OPINION FILED APRIL 25, 1979.

NEUBERT ET AL., PLAINTIFFS-APPELLANTS,

v.

CHARLES P. FOXWORTHY, EX-OFFICIO COUNTY COLLECTOR OF VERMILION COUNTY, DEFENDANT-APPELLEE.



APPEAL from the Circuit Court of Vermilion County; the Hon. CARL A. LUND, Judge, presiding.

MR. PRESIDING JUSTICE REARDON DELIVERED THE OPINION OF THE COURT:

Rehearing denied June 14, 1979.

The plaintiffs are taxpayers who brought suit in the circuit court of Vermilion County against the defendant, Charles P. Foxworthy, as ex-officio county collector, seeking refunds for taxes paid by them for the year 1972 on certain real property in the county. Following a hearing, the circuit court found in favor of the plaintiffs as to all but a few of the tracts and a judgment ordering refunds was entered on July 26, 1974. On appeal by the defendant, this court affirmed in Andrews v. Foxworthy (1976), 43 Ill. App.3d 438, 357 N.E.2d 678. The supreme court subsequently affirmed in Andrews v. Foxworthy (1978), 71 Ill.2d 13, 373 N.E.2d 1332. Following the supreme court decision, the refunds were made in full. On April 14, 1978, plaintiffs filed a petition seeking interest from the date the circuit court entered judgment on July 26, 1974, until the dates the refunds were actually paid. On May 17, 1978, the circuit court entered an order denying plaintiffs' motion seeking assessment of interest. On appeal, plaintiffs contend that interest may be assessed on a judgment of refund for real estate taxes from the date of judgment until the date of payment.

Plaintiffs rely upon the broad language of section 3 of the Interest Act (Ill. Rev. Stat. 1973, ch. 74, par. 3). At the time the judgment ordering refunds was entered, section 3 provided in part:

"Judgments recovered before any court or magistrate shall draw interest at the rate of 6% per annum from the date of the same until satisfied. When judgment is entered upon any award, report or verdict, interest shall be computed at the rate aforesaid, from the time when made or rendered to the time of rendering judgment upon the same, and made a part of the judgment." Ill. Rev. Stat. 1973, ch. 74, par. 3.

During the regular session of the 80th General Assembly, two acts were passed amending section 3 of the Act. Public Act 80-722, effective October 1, 1977, amended section 3 to read in part as follows:

"Judgments recovered before any court shall draw interest at the rate of 8% per annum from the date of the same until satisfied or 6% per annum when the judgment debtor is a unit of local government, as defined in Section 1 of Article VII of the Constitution, or a school district or community college district." (Ill. Rev. Stat. 1977, ch. 74, par. 3.)

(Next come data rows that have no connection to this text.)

Simulation summary

clean W(110), surface W atom (bonded to H and 10 W, and to C of the adsorbate; level with the adsorbate-free surface's top heavy atom) beside intact adsorbed pyridine, surface coverage 0.88 nm⁻² by r2SCAN+rVV10 -> bond length W-H 2.22 Å, shortest bond length W-W 2.68 Å, longest bond length W-W 3.18 Å, bond length W-C (to the adsorbate) 2.42 Å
tetragonal Cs$_4$RbCuO$_2$S (space group P4/mmm, #123); r²SCAN (remark: doubtful); harmonic average of the effective mass of holes over crystal directions 2.388 m0
orthorhombic TaGe (space group Cmcm, #63), at the lattice parameters of HfGe; HSE06; computed bandgap energy 0.00 eV
trigonal Fr$_3$HBr$_2$ (space group P-3m1, #164); HSE06; computed bandgap energy 3.46 eV
LaCo2Ga (space group R-3m); PBEsol; ΔE$_f$ -0.30 eV/atom
hexagonal V4InSiC2 (space group P-6m2), at the lattice parameters of V4InGaC2; HSE06; computed bandgap energy 0.00 eV
rhombohedral ordered Mg$_{0.75}$Zn$_{0.25}$Se (space group R-3m, #166); PBEsol; single-crystal elastic constant C13 39.63 GPa; single-crystal elastic constant C33 127.7 GPa; single-crystal elastic constant C44 40.65 GPa; ν$_{VRH}$ 0.252; v$_L$ (polycrystal) 5.088 km s⁻¹; polycrystalline transverse sound velocity 2.929 km s⁻¹
rhombohedral Zr$_6$AlC (space group R-3, #148); MACE-MPA-0 (machine-learned potential); G$_{Hill}$ 31.30 GPa; VRH-averaged elastic modulus E 84.53 GPa; single-crystal elastic constant C11 141.6 GPa; single-crystal elastic constant C12 65.48 GPa; single-crystal elastic constant C13 62.69 GPa; single-crystal elastic constant C33 187.0 GPa
monoclinic ordered Mg$_{0.5}$Zn$_{0.25}$Cd$_{0.25}$Se (space group Cm, #8), +3% biaxial strain parallel to (010), zero out-of-plane strain; PBEsol (remark: without LO-TO splitting); highest Γ-point phonon frequency 270 cm^-1
cubic TlZnF$_3$ (space group Pm-3m, #221); PET-MAD-S 1.6 (machine-learned potential); ΔE$_f$ -2.38 eV/atom
triclinic Ba$_4$Y$_3$BiO$_{10}$ (space group P1, #1); r²SCAN (remark: without LO-TO splitting); highest Γ-point phonon frequency 633 cm^-1
Rb5AgO2Te (space group P4/mmm); LAK (remark: doubtful: it includes the strain energy of another functional's geometry); ΔE$_f$ -1.16 eV/atom
tetragonal SrMgAuSi$_2$ (space group I-4m2, #119); PET-OMat-S (machine-learned potential); ΔE$_f$ -0.48 eV/atom
monoclinic Ga$_3$AlNAs$_3$ (space group Cm, #8); PBEsol; mean first-shell distance ⟨R⟩ for the Ga site 2.316 Å
cubic ZrRuZnIn (space group F-43m, #216), at the lattice parameters of ZrCoZnIn; PBEsol; electronic DOS in a window of about ±0.2 eV centered on the Fermi energy 0.794 states/eV per atom; average v$_F$ 3.250 10⁵ m/s; direction-averaged Drude plasma frequency 4.175 eV; directionally averaged resistivity–mean free path product 10.85 10⁻¹⁶ Ω m²
tetragonal Cs$_2$SrCdBi$_2$ (space group P-4m2, #115), at the lattice parameters of Cs$_2$SrMgBi$_2$; HSE06; lowest zone-center optical phonon frequency (negative if imaginary) 38.16 cm^-1
orthorhombic KHO (space group Cmc2$_1$, #36); SOGGA11-X; computed smallest valence-to-conduction band gap at the same k-point 7.453 eV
First-principles data

| Formula | Space group | Functional | Average volume per atom [A^3/atom] |
|---|---|---|---|
| AlB3P4 | Imm2 | PBE+D3(BJ) | 16.8 |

Calculated properties

## C2H5OH(ads) on clean W(110), undissociated, 0.88 molecules/nm²
RPA@PBEsol//r2SCAN+rVV10 results
remark: not checked against measurements
adsorption energy, negative when adsorption is favourable: -0.85 eV

## oxidative attack of aqueous HO₂⁻ on the Ge–Si bond of the Ge(SiH₃)₂(OH)–SiH₃ cluster model of SiGe, multistep oxidation in 1 M etchant with 3 extra explicit solvent waters
r2SCAN-D4/SMD//B3LYP-D4 results
remark: this method missed its lab check
Gibbs free energy of association of the separated reactants into the reactant complex at 25 °C: 0.5 kJ/mol
free energy of the Si–O bond-forming transition state TS1 relative to the isolated reactants at 25 °C: 21.3 kJ/mol
free energy of INT1 (bond still intact) relative to isolated reactants at 25 °C: 0.6 kJ/mol
ΔG‡(TS2) with respect to the separated reactants for Ge–Si bond scission at 25 °C: 11.2 kJ/mol
G(INT2) − G(separated reactants) at 25 °C (bond cleaved, no new bond in its place): -2.4 kJ/mol
Gibbs energy of the third transition state relative to the separated reactants (Ge-O forms and O-O breaks, 25 °C): 3.4 kJ/mol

compound & space group & case & theory & G [GPa] & Young's modulus E [GPa] \\
\hline
Heusler Pd$_{2}$ZrIn & - & ISPIN = 1 & DFT-r2SCAN & 35.6 & 99.2 \\
LuTiTaO$_{6}$ & P2$_{1}$/c, monoclinic & - & DFT-r2SCAN & 79 & 205 \\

Computed values

gaseous POBr (name: bromooxophosphorus) was studied in CCSD(T)//ωB97X-D3(BJ) (remark: not checked against measurements), where its IP_vert equals 10.83 eV, its adiabatic ionization energy equals 10.67 eV, its vertical electron affinity (VEA) equals 1.15 eV, its adiabatic electron affinity Eea equals 1.50 eV and its anion vertical electron detachment energy (VEDE) equals 1.74 eV. Within ωB97M-V//ωB97X-D3(BJ), gaseous NH2I (name: iodoamine) is found to have an IP_vert of 9.31 eV. Within CCSD(T)//ωB97X-D3(BJ), gaseous CoH2Cl (name: chlorodihydridocobalt) (remark: not checked against measurements; a ground state's spin is unsure; a species has a lower, rearranged form) is found to have an IP_vert of 9.61 eV and a vertical electron affinity (VEA) of 1.70 eV. Within B2GP-PLYP-D3(BJ)//ωB97X-D3(BJ), gaseous OEt (name: ethoxyl radical) (remark: not checked against measurements; a structure keeps a stray imaginary mode) is found to have an IP_vert of 10.41 eV, an AIE (cation rearranges) of 6.29 eV and a vertical electron affinity (VEA) of 1.46 eV. Within CCSD(T)//ωB97X-D3(BJ), gaseous TiCl3(NH3) (name: amminetrichlorotitanium) (remark: not checked against measurements; a large triples correction) is found to have an IP_vert of 7.64 eV and an adiabatic ionization energy of 7.26 eV. Within PBE0-D3(BJ)//ωB97X-D3(BJ), gaseous IrH2F (name: fluorodihydridoiridium) (remark: not checked against measurements) is found to have an IP_vert of 9.54 eV, an adiabatic ionization energy of 9.42 eV, a vertical electron affinity (VEA) of 1.01 eV, an adiabatic electron affinity Eea of 2.26 eV and an anion vertical electron detachment energy (VEDE) of 2.46 eV. gaseous HfEt(NMe2) (name: (dimethylamido)(ethyl)hafnium) was studied in ωB97M-V//ωB97X-D3(BJ) (remark: not checked against measurements; the spin-orbit correction may lower a closed shell slightly too much), where its IP_vert equals 6.31 eV and its AIE (cation rearranges) equals 5.92 eV. Within CCSD(T)//ωB97X-D3(BJ), gaseous SOCl2 (name: thionyl chloride) (remark: not checked against measurements) is found to have an IP_vert of 11.18 eV, an adiabatic ionization energy of 10.77 eV, a vertical electron affinity (VEA) of 0.44 eV and an anion vertical electron detachment energy (VEDE) of 4.36 eV.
Calculated properties

Calculations on V8Co (No. 139) with DFT-LDA yield a DOS within ~0.2 eV of EF of 1.149 states/eV per atom. Calculations on neutral V(Mg) in CaMg2Rh (No. 63) (supercell of 32 atoms) with HISS yield a DOS within ~0.4 eV of EF of 0.382 states/eV per atom.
Computed values

Experimentally, CrSBr (Pmmn) has an ordered moment of 3.09 μB (for Cr, at 1.8 K, by neutron diffraction, on a powder). CrSBr (space group Pmmn) was studied in r2SCAN, where its highest spin magnetic moment among all atomic sites equals 2.782 μ_B.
Task: estimate the HSE06 + spin-orbit coupling result for hole carriers in orthorhombic AgLaSrTe₂S (Cmcm).
Answer: peak thermoelectric power factor per relaxation time at 300 K 5.6 ×10¹⁰ W/(m K² s), peak thermoelectric power factor per relaxation time at 600 K 15 ×10¹⁰ W/(m K² s) and peak thermoelectric power factor per relaxation time at 900 K 26 ×10¹⁰ W/(m K² s)

Q: What does r2SCAN meta-GGA give for hexagonal Li₂O₂ (P6̄m2) (300 K)?
A: The lattice thermal conductivity along the a axis within a single 100 nm grain is 4.6 W m-1 K-1, the intragrain lattice thermal conductivity along b for a grain size of 100 nm is 4.6 W m-1 K-1 and the phonon thermal conductivity in the c direction inside one 100 nm grain is 8.2 W m-1 K-1.

Q: What does r2SCAN meta-GGA give for hexagonal SnRbIO₆ (P6₃22)?
A: The average vibrational frequency of the rubidium atoms is 80 cm⁻¹, the average vibrational frequency of the tin atoms is 204 cm⁻¹, the average vibrational frequency of the iodine atoms is 270 cm⁻¹ and the average vibrational frequency of the oxygen atoms is 462 cm⁻¹.

Q: What does r²SCAN and r²SCAN+rVV10 give for monoclinic BaSn₂O₄H₂ (P2₁/m)?
A: The electronic dielectric constant is 4.34, the ionic permittivity is 5.80, the optical index n is 2.08, the linear birefringence is 0.255, the reflectance in the transparent region below the gap is 0.124 and the electronic polarizability volume is 18.4 Å³ per formula unit.

Task: estimate the r2SCAN meta-GGA result for tetragonal Ca₄SbPO (I4mm).
Answer: εs 19.9

Task: estimate the r2SCAN meta-GGA result for Rb2Ca2Si3O9 (Pc).
Answer: C46 4.0 GPa

Task: estimate the r²SCAN+rVV10 result for Ba3Bi2 (P-3m1) (at 600 K).
Answer: κL,a 0.46 W m-1 K-1, κph ∥ b 0.46 W m-1 K-1 and phonon thermal conductivity parallel to c 0.46 W m-1 K-1

Task: estimate the r2SCAN meta-GGA result for trigonal AlGeP (P3m1) (300 K).
Answer: median mean free path of heat carriers 170 nm, median speed of heat-carrying phonons 3.3 km s⁻¹ and median lifetime of the phonons responsible for heat conduction 48 ps

Task: estimate the r²SCAN+U and HSE06 result for monoclinic Co₂K₃F₇ (C2) (remark: signs depend on the cell's orientation).
Answer: piezoelectric strain tensor component d34 0.6 pC/N and piezoelectric strain tensor component d36 -0.4 pC/N

Q: What does r2SCAN meta-GGA give for tetragonal Al₂SnB₂O₆F₂ (I4₁/amd) (300 K)?
A: The frequency at 50% cumulative lattice thermal conductivity for 100 nm grains is 76 cm⁻¹ and the frequency at 90% cumulative lattice thermal conductivity for 100 nm grains is 286 cm⁻¹.

Task: estimate the r²SCAN+rVV10 result for orthorhombic AuYBaTe₂Se (Cmcm).
Answer: convex hull distance ΔE_hull 39 meV per atom, atomization energy per atom 4.56 eV/atom, density ρ 7.08 g/cm3 and formation energy with SOC -1.540 eV/atom

Task: estimate the r2SCAN meta-GGA result for monoclinic RuAg₂F₆ (C2/m).
Answer: ΔHf -1.67 eV/atom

Simulation summary

monoclinic CuCoO5As (space group C2/c) was studied in a study of an altermagnet's splitting in HSE06 (with r2SCAN's k-mesh correction), where its mean AM spin splitting at the HSE06 level equals 0.063 eV.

Public Act 80-914, also effective October 1, 1977, amended section 3 of the Act to read in part as follows:

"Judgments recovered before any court shall draw interest at the rate of 8% per annum from the date of the judgment until satisfied, except that judgments recovered against governmental entities shall draw interest at the rate of 6% per annum." Ill. Rev. Stat. 1977, ch. 74, par. 3.

Section 6 of the statutory construction act (Ill. Rev. Stat. 1977, ch. 131, par. 4.2) provides that where two or more acts relating to the same subject matter are enacted by the same General Assembly, they shall be construed together so as to give full effect to each act unless an irreconcilable conflict exists, in which case the last act acted upon becomes controlling. Both amending acts of 1977 are significant here in that they expressly refer to judgments against units of local government for the purpose of providing such entities a lower rate of interest. Plaintiff argues that it may be inferred that the broad language of section 3 of the Interest Act in effect at the time the circuit court entered judgment in the instant case included all judgments against local units of government.

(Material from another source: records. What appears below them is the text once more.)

{"formula": "CaWO4", "sg": "I4_1/amd", "xc": "PBEsol", "calculated energy gap [eV]": 4.32}
{"formula": "TiPdGe", "sg": "F-43m", "case": "at 5 GPa", "xc": "GW (G₀W₀@PBE)", "calculated energy gap [eV]": 0.86}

DFT results

Cs3TlCl4 (I4/mmm)
functional: TASK
CBM effective mass: 0.87 m₀

GaAsO4 (Cmmm)
functional: DFT-PBEsol
CBM effective mass: 0.21 m₀

IrNbPb (F-43m, cubic)
functional: WC
CBM effective mass: 0.24 m₀

BaCaSnF8 (Cm)
functional: MS1
CBM effective mass: 0.81 m₀

ZnGaPO (Pca21)
functional: DFT-HSE06
CBM effective mass: 0.19 m₀

NiGeF6 (R-3)
functional: DFT-PBEsol
CBM effective mass: 3.68 m₀

MgS5SeZn5 (Cm, monoclinic)
functional: DFT-r2SCAN
CBM effective mass: 0.19 m₀

Pb3Cl3IBr2 (R3)
functional: r2SCAN+rVV10
CBM effective mass: 0.46 m₀

RbLiSnCl6 (P312)
functional: mTASK
CBM effective mass: 2.96 m₀

H3K2Rb (Immm, orthorhombic)
functional: DFT-PBEsol
CBM effective mass: 0.51 m₀

Al4S4SeTe (Cm, monoclinic)
functional: r2SCAN+D3(BJ)
CBM effective mass: 0.70 m₀

Al2InGa2As5 (Cm)
functional: mBJ
CBM effective mass: 0.11 m₀

Br4CsInRb2 (P2/m, monoclinic)
functional: optB88-vdW
CBM effective mass: 0.62 m₀

Ag3BiK3P (R3m, rhombohedral)
functional: r2SCAN+D3(BJ)-ATM+SOC
CBM effective mass: 0.27 m₀

K5H4F (Immm)
functional: DFT-PBEsol
CBM effective mass: 0.64 m₀

AgLiSe3SiTeZn (P1, triclinic)
functional: DFT-PBEsol
CBM effective mass: 0.16 m₀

Calculated properties

- Ag2FeGaO4 [P-3m1]: r2SCAN+U highest phonon frequency ω_max 686 cm⁻¹, average phonon frequency 315 cm⁻¹, Debye temperature θD from the average phonon frequency 605 K, width of the widest forbidden frequency range between phonon bands 0 cm⁻¹, zero-point vibrational energy (ZPVE) 58.6 meV atom⁻¹, specific heat capacity at constant volume cV (T = 298 K) 0.395 J/(g K)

Simulation summary

compound; space group; system; method; remark; result; observed
Pb4Te3S; R-3m; -; r2SCAN+rVV10; -; net magnetization 0.00 μB per atom; -
Sn3Ge; P-4m2; (113) surface; r2SCAN; -; surface energy per unit area 0.70 J/m^2; -
CdIn; I41md; -; r2SCAN; -; "mean interband contribution to Im ε between 800 and 2500 nm 68.8; average C_abs/V of a small sphere in water (λ = 700–1350 nm) 1.7 μm² per μm³; average C_abs/V of a small sphere in water (λ = 400–700 nm) 5.7 μm² per μm³"; -
Na2LiMgB6C6; P312; -; PBEsol; -; enthalpy of formation -0.10 eV atom⁻¹; -
MgAl4Te7(100); P1; -; r2SCAN; may be polar; surface energy per unit area 0.38 J/m^2; -
ZnMnS2; I-42d; (102) surface; r2SCAN; -; E_vac − E_VBM 6.13 eV; -
TiVH3; R3m; -; r2SCAN; -; bulk modulus K 132 GPa; -
Sr3LaAgMn2O9; P321; double counting: following, kelvin: 600; r2SCAN+DMFT at 600 K; -; magnetic-ion PDOS normalized to the total DOS at the poorer DMFT gap edge (0 when the gap is absent or determined by a wide band) 19 %; -
Pt2SnSiSe2; P21; temperature: 900, bands: hse06, carriers: holes, doping: 19; perturbation theory (r2SCAN); -; AMSET input high-frequency relative permittivity 18.2; -
MgCu6Ga6; Immm; (031) surface; r2SCAN; -; vacuum work function 4.46 eV; -
Ir3ZnGa4(102); P-4n2; -; r2SCAN; -; surface energy per unit area 1.56 J/m^2; -
aluminium nitride (AlN); -; temperature: 300, grain: 20; r2SCAN+rVV10; -; "maximum directional lattice thermal conductivity at 300 K from the Boltzmann transport equation with r2SCAN 359.40 W/mK; isotropic average of the lattice thermal conductivity tensor at 300 K without isotopic disorder (phonon Boltzmann equation, r2SCAN meta-GGA) 346.75 W/mK; 4-phonon to total scattering rate ratio for heat-carrying modes (phonon BTE, r2SCAN, 300 K) 2.0 %; Λ50 at 300 K (phonon BTE, r2SCAN) 279.5 nm; lattice thermal conductivity κa at 300 K from r2SCAN BTE calculations 359.40 W/mK; lattice thermal cond. κ_latt ∥ b (T = 300 K, r2SCAN, Boltzmann eq.) 359.40 W/mK"; thermal conductivity = 285 W/(m K) (300 K)
CdNi2O4; R-3m; -; r2SCAN; -; enthalpy of formation -1.11 eV atom⁻¹; -
MnAu7; Fm-3m; double counting: fixed, bands: r2scan, kelvin: 600; r2SCAN+DMFT at 600 K with a fixed double counting, paramagnetic, with an assumed rate for phonons; sensitive to the assumed scattering; Seebeck coefficient S at T = 600 K from dynamical mean-field theory 44 μV K⁻¹; -
Li2MgSiTe4; I-4; -; r2SCAN; -; static dielectric constant ε0 7.7; -
NbIn4S2; P-3m1; spin-orbit: if heavy; phonons alone in r2SCAN, at 300 K; -; "phonon-limited electrical resistivity at 300 K (r2SCAN, including any spin-orbit correction) 43.35 μΩ-cm; electron mean free path λ at 300 K (r2SCAN, with any SOC correction) 4.1 nm"; -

In support of their position, plaintiffs cite State of Texas v. Tennessee Gas Transmission Co. (Tex. Civ. App. 1956), 289 S.W.2d 309. In Tennessee Gas, the appellee gas company, pursuant to a resolution of the legislature, sued the State of Texas to recover license taxes paid without protest together with interest on the amount of taxes paid from the date of payment. The statute under which the tax had been collected was earlier declared unconstitutional. The trial court entered judgment refunding the taxes paid and awarded the appellee not only interest from the date taxes were paid until the date of judgment, but also interest from the date of judgment until satisfied at the rate of 6% per annum. The appellate court reversed the award of interest from the date the payments were made to the date of judgment. However, the appellate court further stated:

"[The statute] provides that all judgments of the courts> of this State shall bear interest from date at the rate of six percent per annum. This statute contains no exceptions and the judgment rendered in this case was properly made to bear interest from its date." 289 S.W.2d 309, 311-12.

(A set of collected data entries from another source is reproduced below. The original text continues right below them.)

DFT results

| crystal | space group | case | theory | formation energy [eV/atom] | measured |
|---|---|---|---|---|---|
| ordered Cs2.5Li0.5Sb | R-3m | without spin polarization | PBE | -0.41 | - |
| VRbHSe | P4/mmm | - | r2SCAN+rVV10 | -0.81 | - |
| Ga8CoTi2 | P4/mmm | - | r2SCAN | -0.33 | - |
| CuBi2RbSe3S | Cmcm | - | r2SCAN+rVV10 | -0.61 | - |
| IrLu5Sb3 | P63/mcm | - | r2SCAN | -0.94 | - |
| CuCdPS4 | Pna21 | - | r2SCAN | -0.44 | - |
| NaTaO5Te | C2/m | - | r2SCAN | -2.15 | - |
| SrO | P63/mmc | - | PBE0 | -2.74 | SrO (Fm-3m): formation enthalpy -592 kJ/mol (298 K, Kubaschewski thermochemical tables) |
| YBa2F7 | P21 | - | r2SCAN | -4.27 | - |
| LuTe | P-6m2 | - | r2SCAN | -1.30 | - |
| NiThP | P213 | - | r2SCAN | -1.05 | - |
| GaTc2V | Fm-3m | - | r2SCAN | -0.31 | - |
| B1 CdS | - | - | PBE | -0.52 | CdS (α (hexagonal), P63mc): formation enthalpy -162 kJ/mol (298 K) |
| FePbO3 | Pnma | - | r2SCAN+U | -1.34 | - |
| MnLaSi2 | Cmcm | - | PBEsol | -0.63 | - |
| KHSO4 | P21 | - | r2SCAN | -1.66 | KHSO4 (Pbca): formation enthalpy -1160.6 kJ/mol, or -1.7184 eV/atom (298.15 K) |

Six months after the decision in Tennessee Gas, the same Texas appellate court decided Fulgham v. Southland Cotton Oil Co. (Tex. Civ. App. 1956), 296 S.W.2d 332. In Fulgham, the appellee oil company sued to recover franchise taxes paid under protest and 6 percent interest thereon from the date of such payment. The trial court entered judgment allowing 6 percent interest from the date the oil company paid the disputed tax under protest. The appellate court distinguished Tennessee Gas by stating:

"In that case the taxes were not paid under protest and the suit was not brought under the authority of nor in accordance with the provisions of the protest statute, 7057b, supra. There we allowed no recovery of interest until judgment was rendered and thereafter interest at 6%. ...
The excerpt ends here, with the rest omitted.